▶ _EXERCISE AIM_: From the entries below, please output exactly the lines starting at the one containing "Calculations on monoclinic In4GeO8" and ending at the one containing "When In0.5Al0.5P (zincblende", both included.

▶ _SUPPLIED RECORDS_:
Calculated properties

With HSE03, we obtain for a two-dimensional (2D) nanosheet of WMoS4 (on the lattice of WMoSe4) a theoretical direct band gap of 1.741 eV.
Calculations on alpha-GeTe (R3m) with HSE06 yield a theoretical direct band gap of 1.170 eV.
In the lab, unstrained MgTe (β, wurtzite, P63mc) shows a band gap of 3.49 eV (direct). With PBE+D3, we obtain for wurtzite MgTe (+2.4% uniaxial strain along [0001]) a theoretical direct band gap of 2.403 eV.
Calculations on monoclinic Al4PAs2Sb (Pm, #6) with HSE06 yield a theoretical direct band gap of 1.467 eV.
With r²SCAN+rVV10, we obtain for WMo3Se4Te4 (P3m1) a theoretical direct band gap of 0.966 eV.
Calculations on tetragonal YScGa4Al2N8 (I-4m2, #119) with PBEsol yield a theoretical direct band gap of 2.200 eV.
Measurements on Ga3P2Sb (alloy, F-43m) find a band gap of 1.7 eV (film, spectroscopic ellipsometry). Calculations on tetragonal Ga3P2Sb (I-4m2, #119) (-4.5% biaxial strain in the (110) plane, other dimensions held) with HSE06@PBE yield a theoretical direct band gap of 1.058 eV.
Calculations on trigonal MgCdSe2 (P3m1, #156) with HSE06@PBE yield a theoretical direct band gap of 2.113 eV.
With r²SCAN, we obtain for orthorhombic CaCo2O4 (Cmcm, #63) (-2.25% biaxial strain in the (001) plane) a theoretical direct band gap of 1.068 eV.
In experiments on Ga3AlN4 (alloy, P63mc), the band gap is 3.95 eV (film, 106 nm, 300 K, spectroscopic ellipsometry). Calculations on monoclinic Ga3AlN4 (Pm, #6) (at 16 GPa) with GW (G0W0@PBE) yield a theoretical direct band gap of 4.320 eV.
Calculations on tetragonal CsNaPb2Cl6 (P4/mmm, #123) with HSE06@PBE yield a theoretical direct band gap of 2.540 eV.
With PBEsol, we obtain for a two-dimensional (2D) nanosheet of WMoS2Se2 a theoretical direct band gap of 1.561 eV.
In experiments on GeO2 (rutile, P42/mnm), the band gap is 4.68 eV. Calculations on hexagonal GeO2 (P6322, #182) with TPSS yield a theoretical direct band gap of 3.487 eV.
Calculations on CuPt-ordered In2PAs (+1.5% biaxial strain in the (10-10) plane) with HSE06 yield a theoretical direct band gap of 0.583 eV.
Experiment gives Si (Fd-3m) a smallest direct gap of 3.4 eV (298 K, at Γ). With HSE03, we obtain for diamond cubic Si (Fd-3m, #227) a theoretical direct band gap of 3.156 eV.
Calculations on orthorhombic YCuTi2O6 (Pmn21, #31) with LDA+U yield a theoretical direct band gap of 1.359 eV.
Calculations on Cu2ZnSnS4 (I-42m) (-1.6% uniaxial strain along [001]) with LDA yield a theoretical direct band gap of 0.148 eV.
Calculations on monoclinic In4GeO8 (C2/m, #12) with LDA yield a theoretical direct band gap of 1.285 eV.
Calculations on orthorhombic HfZrTi2O8 (Pmm2, #25) (at 2.5 GPa) with PBE yield a theoretical direct band gap of 2.248 eV.
Calculations on In5P4As (Cm) with r²SCAN yield a theoretical direct band gap of 0.809 eV.
When In0.5Al0.5P (zincblende random alloy, F-43m) is measured, the smallest direct gap is 2.6 eV (film, low-temperature optical absorption). With HSE06, we obtain for InAlP2 (P-4m2) (+1% uniaxial strain along [110], other dimensions held) a theoretical direct band gap of 2.256 eV.
Calculations on hexagonal MoSeTe (P-6m2, #187) (+0.75% uniaxial strain along [1-100]) with GW (G0W0@PBE) yield a theoretical direct band gap of 0.969 eV.
Calculations on MgAl2O4 spinel (-1.5% biaxial strain in the (001) plane) with HSE06@PBE yield a theoretical direct band gap of 7.198 eV.
With HSE06@PBE, we obtain for Zr2O3S (Pmm2) a theoretical direct band gap of 3.394 eV.
With HSE06@PBE, we obtain for Hf2S3Se (P3m1) a theoretical direct band gap of 2.290 eV.
With PBE0, we obtain for monoclinic GeSiN2O (Cm, #8) a theoretical direct band gap of 5.818 eV.
Calculations on brownmillerite Sr2In2O5 (+1.6% uniaxial strain along [100], other dimensions held) with HSE06@PBE yield a theoretical direct band gap of 2.222 eV.
With PBE+D3(BJ), we obtain for orthorhombic CsSnClI2 (Pmmm, #47) (-1.5% uniaxial strain along [010]) a theoretical direct band gap of 1.744 eV.
Calculations on trigonal In2AlN3 (P3m1, #156) with PBE yield a theoretical direct band gap of 0.243 eV.
Calculations on tetragonal LaAgOS (I-4m2, #119) with HSE06 yield a theoretical direct band gap of 2.620 eV.
With HSE06@PBE, we obtain for rhombohedral Ge2STe (R3m, #160) (+0.5% biaxial strain in the (10-10) plane) a theoretical direct band gap of 0.531 eV.
With PBE0@PBE, we obtain for trigonal Lu2NAs (P3m1, #156) a theoretical direct band gap of 2.312 eV.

▶ _SOLUTION TO THIS TASK_:
Calculations on monoclinic In4GeO8 (C2/m, #12) with LDA yield a theoretical direct band gap of 1.285 eV.
Calculations on orthorhombic HfZrTi2O8 (Pmm2, #25) (at 2.5 GPa) with PBE yield a theoretical direct band gap of 2.248 eV.
Calculations on In5P4As (Cm) with r²SCAN yield a theoretical direct band gap of 0.809 eV.
When In0.5Al0.5P (zincblende random alloy, F-43m) is measured, the smallest direct gap is 2.6 eV (film, low-temperature optical absorption). With HSE06, we obtain for InAlP2 (P-4m2) (+1% uniaxial strain along [110], other dimensions held) a theoretical direct band gap of 2.256 eV.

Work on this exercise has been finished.